**Assignment:**
According to the interview on the SMSF industry, what kind of updates for super funds are a number of the SMSF admin businesses now providing?

**Excerpted passage:**
---

Smithink 2020 director David Smith tells Miranda Brownlee that while advances in technology and efficiency have increased pricing pressures, the SMSF industry is set to continue as a cottage industry for a few years yet.

Is the SMSF industry evolving beyond being a ‘cottage industry’?

Well, people have been saying that for years, and yet it really hasn’t happened. I get a sense that smaller accounting firms are reluctant to give up that work. Smaller accounting firms look at their client holistically so their SMSF clients are also business clients of the firm. They tend to view the SMSF services they provide as one part of the overall work they do for a client so the vast majority of these firms are reluctant to give up the SMSF part of their work, even if they’re only servicing a small number of funds. They’re still earning money from it and by giving up that work they could potentially feel threatened that there’s now another adviser working for their business client, which could threaten that work.

I think the bigger potential challenge is the ongoing price pressure being brought about by businesses using admin platforms to provide highly efficient service and in some sense provide better service. A number of the SMSF admin businesses are now providing daily updates for super funds which most of the smaller accounting firms don’t do, so there’s a price intact and a better service intact. I think this will start to challenge some of the smaller firms, as their clients might put pressure on them with pricing within the self-managed super audit space. You’ve got some of the dedicated audit firms now providing aggressively priced audits which again tend to be lower than what the individual accounting firms are providing. So I think those are the two things which are potentially going to have a bigger impact.

---

**Collected material:**
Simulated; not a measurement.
{"formula": "LaMo3(BO3)4", "space_group": "R32", "property": "infrared spectrum", "method": {"name": "r²SCAN+U (U = 2.7 eV on Mo), from the harmonic vibrations at Γ and the Born charges, with those charges from Berry phases, and with the electronic permittivity in HSE06", "program": "dft", "known_error": "In our tests of r²SCAN on 200 measured infrared and Raman lines of 41 crystals, half of the frequencies were within 1.6% and nine in ten within 7%, soft ones worst, but no intensity was compared with a measurement; none of those tests was on a magnet."}, "notes": ["In our tests HSE06's electronic permittivity was 5% below the measured one in MnO, and 7 to 25% below PBEsol+U's in four oxides.", "By symmetry, the optical modes are 7A1, seen in Raman spectra alone; 12A2, seen in infrared spectra alone; and 19E, seen in both Raman and infrared spectra.", "Only a few kinds of bond are examined in naming a mode's motion, so it may also stretch others.", "The magnetic order has less symmetry than the atoms, and the modes are averaged over its domains, so any splitting that it causes is left out.", "The lines are at their harmonic, transverse frequencies. Stability away from Γ wasn't calculated. Intensities are areas, averaged over directions and for a mole of the formula as it's written. A relative one has the largest as 100, and is null where symmetry forbids the line. Brackets give the direction of the field that is absorbed. Only the main shares of the kinetic energy are given.", "The remaining notes are on the crystal's structure and ground state.", "The gap in r²SCAN+U may be too narrow, but a U on Mo or W can also open a gap in a crystal that is really a metal.", "r²SCAN+U can choose the wrong magnetic order, or give one to a crystal that really has none."], "caution": "The crystal's structure or ground state is in some doubt; see the notes after the results.", "structure": {"cell": {"a": 9.876, "c": 8.031}, "sites": [["La", "3a", 0, 0, 0], ["Mo", "9d", 0.5529, 0, 0], ["B", "3b", 0, 0, 0.5], ["B", "9e", 0.4443, 0, 0.5], ["O", "9e", 0.5847, 0, 0.5], ["O", "9e", 0.8608, 0, 0.5], ["O", "18f", 0.0231, 0.2149, 0.1783]], "relaxed_in": "r²SCAN+U (U = 2.7 eV on Mo)", "starting_structure": "a calculated one from the Alexandria database"}, "values": {"infrared_active_lines": 31, "strongest_line_cm-1": 1203, "its_intensity_km_per_mol": 7001, "total_intensity_km_per_mol": 20176, "highest_polar_longitudinal_frequency_cm-1": 1428, "lines": [{"frequency_cm-1": 44, "symmetry": "A2 (∥ c)", "relative_intensity": 0, "raman_active": false, "kinetic_energy": "La 46%, O 37%, Mo 16%"}, {"frequency_cm-1": 73, "symmetry": "E (⊥ c)", "relative_intensity": 2, "raman_active": true, "kinetic_energy": "La 55%, O 24%, Mo 20%"}, {"frequency_cm-1": 141, "symmetry": "A1", "relative_intensity": null, "raman_active": true, "kinetic_energy": "Mo 62%, O 30%"}, {"frequency_cm-1": 144, "symmetry": "E (⊥ c)", "relative_intensity": 0, "raman_active": true, "kinetic_energy": "Mo 61%, O 27%"}, {"frequency_cm-1": 155, "symmetry": "A2 (∥ c)", "relative_intensity": 0, "raman_active": false, "kinetic_energy": "Mo 52%, O 36%"}, {"frequency_cm-1": 163, "symmetry": "E (⊥ c)", "relative_intensity": 0, "raman_active": true, "kinetic_energy": "O 57%, Mo 34%"}, {"frequency_cm-1": 174, "symmetry": "A2 (∥ c)", "relative_intensity": 0, "raman_active": false, "kinetic_energy": "O 70%"}, {"frequency_cm-1": 200, "symmetry": "E (⊥ c)", "relative_intensity": 0, "raman_active": true, "kinetic_energy": "O 49%, Mo 38%"}, {"frequency_cm-1": 209, "symmetry": "A2 (∥ c)", "relative_intensity": 0, "raman_active": false, "kinetic_energy": "O 79%"}, {"frequency_cm-1": 220, "symmetry": "A2 (∥ c)", "relative_intensity": 0, "raman_active": false, "kinetic_energy": "O 82%", "motion": "turns BO₃ groups"}, {"frequency_cm-1": 232, "symmetry": "E (⊥ c)", "relative_intensity": 1, "raman_active": true, "kinetic_energy": "O 86%", "motion": "turns BO₃ groups"}, {"frequency_cm-1": 250, "symmetry": "E (⊥ c)", "relative_intensity": 4, "raman_active": true, "kinetic_energy": "O 78%, Mo 15%"}, {"frequency_cm-1": 282, "symmetry": "A1", "relative_intensity": null, "raman_active": true, "kinetic_energy": "O 77%, Mo 22%"}, {"frequency_cm-1": 283, "symmetry": "E (⊥ c)", "relative_intensity": 2, "raman_active": true, "kinetic_energy": "O 89%"}, {"frequency_cm-1": 289, "symmetry": "A2 (∥ c)", "relative_intensity": 5, "raman_active": false, "kinetic_energy": "O 76%", "motion": "shifts BO₃ groups"}, {"frequency_cm-1": 327, "symmetry": "E (⊥ c)", "relative_intensity": 0, "raman_active": true, "kinetic_energy": "O 86%", "motion": "turns BO₃ groups"}, {"frequency_cm-1": 376, "symmetry": "A2 (∥ c)", "relative_intensity": 0, "raman_active": false, "kinetic_energy": "O 63%, Mo 21%, B 16%", "motion": "stretches Mo–O"}, {"frequency_cm-1": 395, "symmetry": "E (⊥ c)", "relative_intensity": 5, "raman_active": true, "kinetic_energy": "O 66%, Mo 22%", "motion": "stretches Mo–O"}, {"frequency_cm-1": 402, "symmetry": "A2 (∥ c)", "relative_intensity": 12, "raman_active": false, "kinetic_energy": "O 59%, Mo 25%, B 17%", "motion": "stretches Mo–O"}, {"frequency_cm-1": 419, "symmetry": "E (⊥ c)", "relative_intensity": 31, "raman_active": true, "kinetic_energy": "O 64%, Mo 28%", "motion": "stretches Mo–O"}, {"frequency_cm-1": 433, "symmetry": "E (⊥ c)", "relative_intensity": 0, "raman_active": true, "kinetic_energy": "O 70%, Mo 21%", "motion": "stretches Mo–O"}, {"frequency_cm-1": 458, "symmetry": "A1", "relative_intensity": null, "raman_active": true, "kinetic_energy": "O 77%, Mo 15%", "motion": "stretches Mo–O"}, {"frequency_cm-1": 592, "symmetry": "E (⊥ c)", "relative_intensity": 0, "raman_active": true, "kinetic_energy": "O 89%", "motion": "bends BO₃ groups"}, {"frequency_cm-1": 629, "symmetry": "A1", "relative_intensity": null, "raman_active": true, "kinetic_energy": "O 91%", "motion": "bends BO₃ groups"}, {"frequency_cm-1": 638, "symmetry": "E (⊥ c)", "relative_intensity": 0, "raman_active": true, "kinetic_energy": "O 90%", "motion": "bends BO₃ groups"}, {"frequency_cm-1": 653, "symmetry": "A2 (∥ c)", "relative_intensity": 0, "raman_active": false, "kinetic_energy": "O 90%", "motion": "bends BO₃ groups"}, {"frequency_cm-1": 671, "symmetry": "E (⊥ c)", "relative_intensity": 3, "raman_active": true, "kinetic_energy": "O 86%", "motion": "bends BO₃ groups"}, {"frequency_cm-1": 697, "symmetry": "A2 (∥ c)", "relative_intensity": 15, "raman_active": false, "kinetic_energy": "B 74%, O 26%", "motion": "bends BO₃ groups"}, {"frequency_cm-1": 731, "symmetry": "E (⊥ c)", "relative_intensity": 0, "raman_active": true, "kinetic_energy": "B 67%, O 32%", "motion": "bends BO₃ groups"}, {"frequency_cm-1": 741, "symmetry": "A2 (∥ c)", "relative_intensity": 3, "raman_active": false, "kinetic_energy": "B 72%, O 28%", "motion": "bends BO₃ groups"}, {"frequency_cm-1": 979, "symmetry": "E (⊥ c)", "relative_intensity": 0, "raman_active": true, "kinetic_energy": "O 100%", "motion": "stretches B–O symmetrically"}, {"frequency_cm-1": 981, "symmetry": "A1", "relative_intensity": null, "raman_active": true, "kinetic_energy": "O 100%", "motion": "stretches B–O symmetrically"}, {"frequency_cm-1": 992, "symmetry": "A1", "relative_intensity": null, "raman_active": true, "kinetic_energy": "O 100%", "motion": "stretches B–O symmetrically"}, {"frequency_cm-1": 1203, "symmetry": "E (⊥ c)", "relative_intensity": 100, "raman_active": true, "kinetic_energy": "B 74%, O 26%", "motion": "stretches B–O antisymmetrically"}, {"frequency_cm-1": 1212, "symmetry": "A1", "relative_intensity": null, "raman_active": true, "kinetic_energy": "B 75%, O 25%", "motion": "stretches B–O antisymmetrically"}, {"frequency_cm-1": 1238, "symmetry": "E (⊥ c)", "relative_intensity": 28, "raman_active": true, "kinetic_energy": "B 74%, O 26%", "motion": "stretches B–O antisymmetrically"}, {"frequency_cm-1": 1308, "symmetry": "A2 (∥ c)", "relative_intensity": 1, "raman_active": false, "kinetic_energy": "B 74%, O 26%", "motion": "stretches B–O antisymmetrically"}, {"frequency_cm-1": 1323, "symmetry": "E (⊥ c)", "relative_intensity": 69, "raman_active": true, "kinetic_energy": "B 74%, O 26%", "motion": "stretches B–O antisymmetrically"}]}, "ground_state": {"method": "r²SCAN+U", "program": "dft", "energy_above_hull_meV_per_atom": 27, "magnetic_order": "antiferromagnetic"}, "notes_on_the_results": {"notes": ["The Born charges, as means over directions and each element's atoms, are 4.22 for La, 3.42 for Mo, 2.46 for B and −2.03 for O. A line's dipole needn't follow from the mean Born charges, since their principal values run from 0.58 to 3.56 for B and from −3.16 to −0.87 for O.", "The remaining notes are on the crystal's structure and ground state.", "A U works against bonds between atoms of Mo or W, and favours moments in their place. In this crystal, atoms of Mo or W have moments, and their polyhedra share edges or faces. Not all such neighbours really bond. But if these do, their moments, their couplings and the gap may be false, and a form with shorter bonds may be more stable. An oxide may also seem much more stable than it is: of 36 with such moments, the U lowered the energy above the hull in 28, and by over 100 meV per atom in 11."]}, "run_times": {"this_property": ["r²SCAN+U finite-difference Γ-point phonons with their ground state (40 atoms, 24 k-points, spin-polarised): 16 min on 16 vCPUs (AMD EPYC).", "r²SCAN+U single point with Berry-phase polarisation, 67 runs (40 atoms, 32 k-points, spin-polarised): 22 to 51 s each on 16 vCPUs (AMD EPYC), summing to 44 min.", "HSE06 single point (40 atoms, 9 k-points, spin-polarised): 36 s on 16 vCPUs (AMD EPYC).", "HSE06 DFPT permittivity and Born charges with their ground state (40 atoms, 9 k-points, further k-points of its own for the field's response, spin-polarised): 4.8 min on 32 vCPUs (AMD EPYC).", "Together these used 19 vCPU-hours."]}}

---

**Your response:**
Daily updates.